▶ Problem description:
The listing below must be copied exactly and in full.

▶ Collected data:
* * * * * * *

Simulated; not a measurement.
{"series": "Fluorite oxides with 1 Ca on cation sites and 1 anion vacancy, in a cell of 32 formula units, as a (001) film at 0% strain", "what_changes": "the host", "about": "These values are gathered from the members' own records, and the series may have further members that aren't given here. A pair of members is compared in the methods that have both. The methods disagree on it if two put it in opposite orders, each by more than any stated margin, and it's otherwise too close to tell if one is within that margin. Signs are counted likewise. A percentage is null where the mean size is within the margin. Agreement between methods doesn't show that they're right.", "quantities": [{"quantity": "the monoclinic (P2₁/c) phase's energy over that of the polar phase in the film's named orientation, in meV per formula unit", "methods_and_checks": ["DFT, from structures that the learned potential PET-MAD proposed. Each semilocal functional has its own relaxations, and any other method is a single point on those of r²SCAN+rVV10. A film is a bulk cell, strained from its own composition's stress-free polar phase. This phase takes its lowest orientation on that plane, while the polar one that it's set against isn't turned. The nearest checks against measurements follow, for r²SCAN+rVV10. The tetragonal phase's energy over the monoclinic's at 0 K, against the heats of that change in hot HfO2 and ZrO2: 28% too high on 2 values (mark 30%); the change is 98% off. This missed our marks. Whether the dopants with which one lab found a high remanent polarisation (Y, La, Sr, Ba, Nd, Sm and Er) favour polar over monoclinic HfO2, at 6.25%, more than those with a low one (Al, Ga, In, Mg, Co and Ni): 42 of 42 pairs go the right way. This met our marks. The order within either group wasn't tested. Which way HfO2's phases move with more Y, Sr, Ba, Mg or Ce, against experiment: 5 of 6 go the right way. This met our marks. The wrong one is Mg's."], "members": [{"member": "Hf0.5Zr0.5O2", "r²SCAN+rVV10": -26.5, "r²SCAN": -40.3, "PBEsol": -42.6, "LDA": -31.4, "HSE06": -48.9}, {"member": "HfO2", "r²SCAN+rVV10": -32.1, "r²SCAN": -46.5, "PBEsol": -47.4, "LDA": -37.3, "HSE06": -51.6}, {"member": "ZrO2", "r²SCAN+rVV10": -24.1, "r²SCAN": -37.5, 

["N", 0.8333, 0.1667, 0.0719], ["Ga", 0.0, 0.5, 0.1154], ["Ga", 0.1667, 0.8333, 0.1154], ["Ga", 0.0, 0.0, 0.1154], ["Ga", 0.1667, 0.3333, 0.1154], ["Ga", 0.3333, 0.6667, 0.1154], ["Ga", 0.3333, 0.1667, 0.1154], ["Ga", 0.5, 0.5, 0.1154], ["Ga", 0.6667, 0.8333, 0.1154], ["Ga", 0.5, 0.0, 0.1154], ["Ga", 0.6667, 0.3333, 0.1154], ["Ga", 0.8333, 0.6667, 0.1154], ["Ga", 0.8333, 0.1667, 0.1154], ["N", 0.1667, 0.6667, 0.1296], ["N", 0.3333, 1.0, 0.1296], ["N", 0.1667, 0.1667, 0.1296], ["N", 0.3333, 0.5, 0.1296], ["N", 0.5, 0.8333, 0.1296], ["N", 0.5, 0.3333, 0.1296], ["N", 0.6667, 0.6667, 0.1296], ["N", 0.8333, 1.0, 0.1296], ["N", 0.6667, 0.1667, 0.1296], ["N", 0.8333, 0.5, 0.1296], ["N", 0.0, 0.8333, 0.1296], ["N", 1.0, 0.3333, 0.1296], ["Ga", 0.1667, 0.6667, 0.1731], ["Ga", 0.3333, 1.0, 0.1731], ["Ga", 0.1667, 0.1667, 0.1731], ["Ga", 0.3333, 0.5, 0.1731], ["Ga", 0.5, 0.8333, 0.1731], ["Ga", 0.5, 0.3333, 0.1731], ["Ga", 0.6667, 0.6667, 0.1731], ["Ga", 0.8333, 1.0, 0.1731], ["Ga", 0.6667, 0.1667, 0.1731], ["Ga", 0.8333, 0.5, 0.1731], ["Ga", 0.0, 0.8333, 0.1731], ["Ga", 1.0, 0.3333, 0.1731], ["N", 0.0, 0.5, 0.1873], ["N", 0.1667, 0.8333, 0.1873], ["N", 0.0, 0.0, 0.1873], ["N", 0.1667, 0.3333, 0.1873], ["N", 0.3333, 0.6667, 0.1873], ["N", 0.3333, 0.1667, 0.1873], ["N", 0.5, 0.5, 0.1873], ["N", 0.6667, 0.8333, 0.1873], ["N", 0.5, 0.0, 0.1873], ["N", 0.6667, 0.3333, 0.1873], ["N", 0.8333, 0.6667, 0.1873], ["N", 0.8333, 0.1667, 0.1873], ["Ga", 0.0, 0.5, 0.2308], ["Ga", 0.1667, 0.8333, 0.2308], ["Ga", 0.0, 0.0, 0.2308], ["Ga", 0.1667, 0.3333, 0.2308], ["Ga", 0.3333, 0.6667, 0.2308], ["Ga", 0.3333, 0.1667, 0.2308], ["Ga", 0.5, 0.5, 0.2308], ["Ga", 0.6667, 0.8333, 0.2308], ["Ga", 0.5, 0.0, 0.2308], ["Ga", 0.6667, 0.3333, 0.2308], ["Ga",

* * * * * * *

▶ Written solution:
Simulated; not a measurement.
{"series": "Fluorite oxides with 1 Ca on cation sites and 1 anion vacancy, in a cell of 32 formula units, as a (001) film at 0% strain", "what_changes": "the host", "about": "These values are gathered from the members' own records, and the series may have further members that aren't given here. A pair of members is compared in the methods that have both. The methods disagree on it if two put it in opposite orders, each by more than any stated margin, and it's otherwise too close to tell if one is within that margin. Signs are counted likewise. A percentage is null where the mean size is within the margin. Agreement between methods doesn't show that they're right.", "quantities": [{"quantity": "the monoclinic (P2₁/c) phase's energy over that of the polar phase in the film's named orientation, in meV per formula unit", "methods_and_checks": ["DFT, from structures that the learned potential PET-MAD proposed. Each semilocal functional has its own relaxations, and any other method is a single point on those of r²SCAN+rVV10. A film is a bulk cell, strained from its own composition's stress-free polar phase. This phase takes its lowest orientation on that plane, while the polar one that it's set against isn't turned. The nearest checks against measurements follow, for r²SCAN+rVV10. The tetragonal phase's energy over the monoclinic's at 0 K, against the heats of that change in hot HfO2 and ZrO2: 28% too high on 2 values (mark 30%); the change is 98% off. This missed our marks. Whether the dopants with which one lab found a high remanent polarisation (Y, La, Sr, Ba, Nd, Sm and Er) favour polar over monoclinic HfO2, at 6.25%, more than those with a low one (Al, Ga, In, Mg, Co and Ni): 42 of 42 pairs go the right way. This met our marks. The order within either group wasn't tested. Which way HfO2's phases move with more Y, Sr, Ba, Mg or Ce, against experiment: 5 of 6 go the right way. This met our marks. The wrong one is Mg's."], "members": [{"member": "Hf0.5Zr0.5O2", "r²SCAN+rVV10": -26.5, "r²SCAN": -40.3, "PBEsol": -42.6, "LDA": -31.4, "HSE06": -48.9}, {"member": "HfO2", "r²SCAN+rVV10": -32.1, "r²SCAN": -46.5, "PBEsol": -47.4, "LDA": -37.3, "HSE06": -51.6}, {"member": "ZrO2", "r²SCAN+rVV10": -24.1, "r²SCAN": -37.5, 

["N", 0.8333, 0.1667, 0.0719], ["Ga", 0.0, 0.5, 0.1154], ["Ga", 0.1667, 0.8333, 0.1154], ["Ga", 0.0, 0.0, 0.1154], ["Ga", 0.1667, 0.3333, 0.1154], ["Ga", 0.3333, 0.6667, 0.1154], ["Ga", 0.3333, 0.1667, 0.1154], ["Ga", 0.5, 0.5, 0.1154], ["Ga", 0.6667, 0.8333, 0.1154], ["Ga", 0.5, 0.0, 0.1154], ["Ga", 0.6667, 0.3333, 0.1154], ["Ga", 0.8333, 0.6667, 0.1154], ["Ga", 0.8333, 0.1667, 0.1154], ["N", 0.1667, 0.6667, 0.1296], ["N", 0.3333, 1.0, 0.1296], ["N", 0.1667, 0.1667, 0.1296], ["N", 0.3333, 0.5, 0.1296], ["N", 0.5, 0.8333, 0.1296], ["N", 0.5, 0.3333, 0.1296], ["N", 0.6667, 0.6667, 0.1296], ["N", 0.8333, 1.0, 0.1296], ["N", 0.6667, 0.1667, 0.1296], ["N", 0.8333, 0.5, 0.1296], ["N", 0.0, 0.8333, 0.1296], ["N", 1.0, 0.3333, 0.1296], ["Ga", 0.1667, 0.6667, 0.1731], ["Ga", 0.3333, 1.0, 0.1731], ["Ga", 0.1667, 0.1667, 0.1731], ["Ga", 0.3333, 0.5, 0.1731], ["Ga", 0.5, 0.8333, 0.1731], ["Ga", 0.5, 0.3333, 0.1731], ["Ga", 0.6667, 0.6667, 0.1731], ["Ga", 0.8333, 1.0, 0.1731], ["Ga", 0.6667, 0.1667, 0.1731], ["Ga", 0.8333, 0.5, 0.1731], ["Ga", 0.0, 0.8333, 0.1731], ["Ga", 1.0, 0.3333, 0.1731], ["N", 0.0, 0.5, 0.1873], ["N", 0.1667, 0.8333, 0.1873], ["N", 0.0, 0.0, 0.1873], ["N", 0.1667, 0.3333, 0.1873], ["N", 0.3333, 0.6667, 0.1873], ["N", 0.3333, 0.1667, 0.1873], ["N", 0.5, 0.5, 0.1873], ["N", 0.6667, 0.8333, 0.1873], ["N", 0.5, 0.0, 0.1873], ["N", 0.6667, 0.3333, 0.1873], ["N", 0.8333, 0.6667, 0.1873], ["N", 0.8333, 0.1667, 0.1873], ["Ga", 0.0, 0.5, 0.2308], ["Ga", 0.1667, 0.8333, 0.2308], ["Ga", 0.0, 0.0, 0.2308], ["Ga", 0.1667, 0.3333, 0.2308], ["Ga", 0.3333, 0.6667, 0.2308], ["Ga", 0.3333, 0.1667, 0.2308], ["Ga", 0.5, 0.5, 0.2308], ["Ga", 0.6667, 0.8333, 0.2308], ["Ga", 0.5, 0.0, 0.2308], ["Ga", 0.6667, 0.3333, 0.2308], ["Ga",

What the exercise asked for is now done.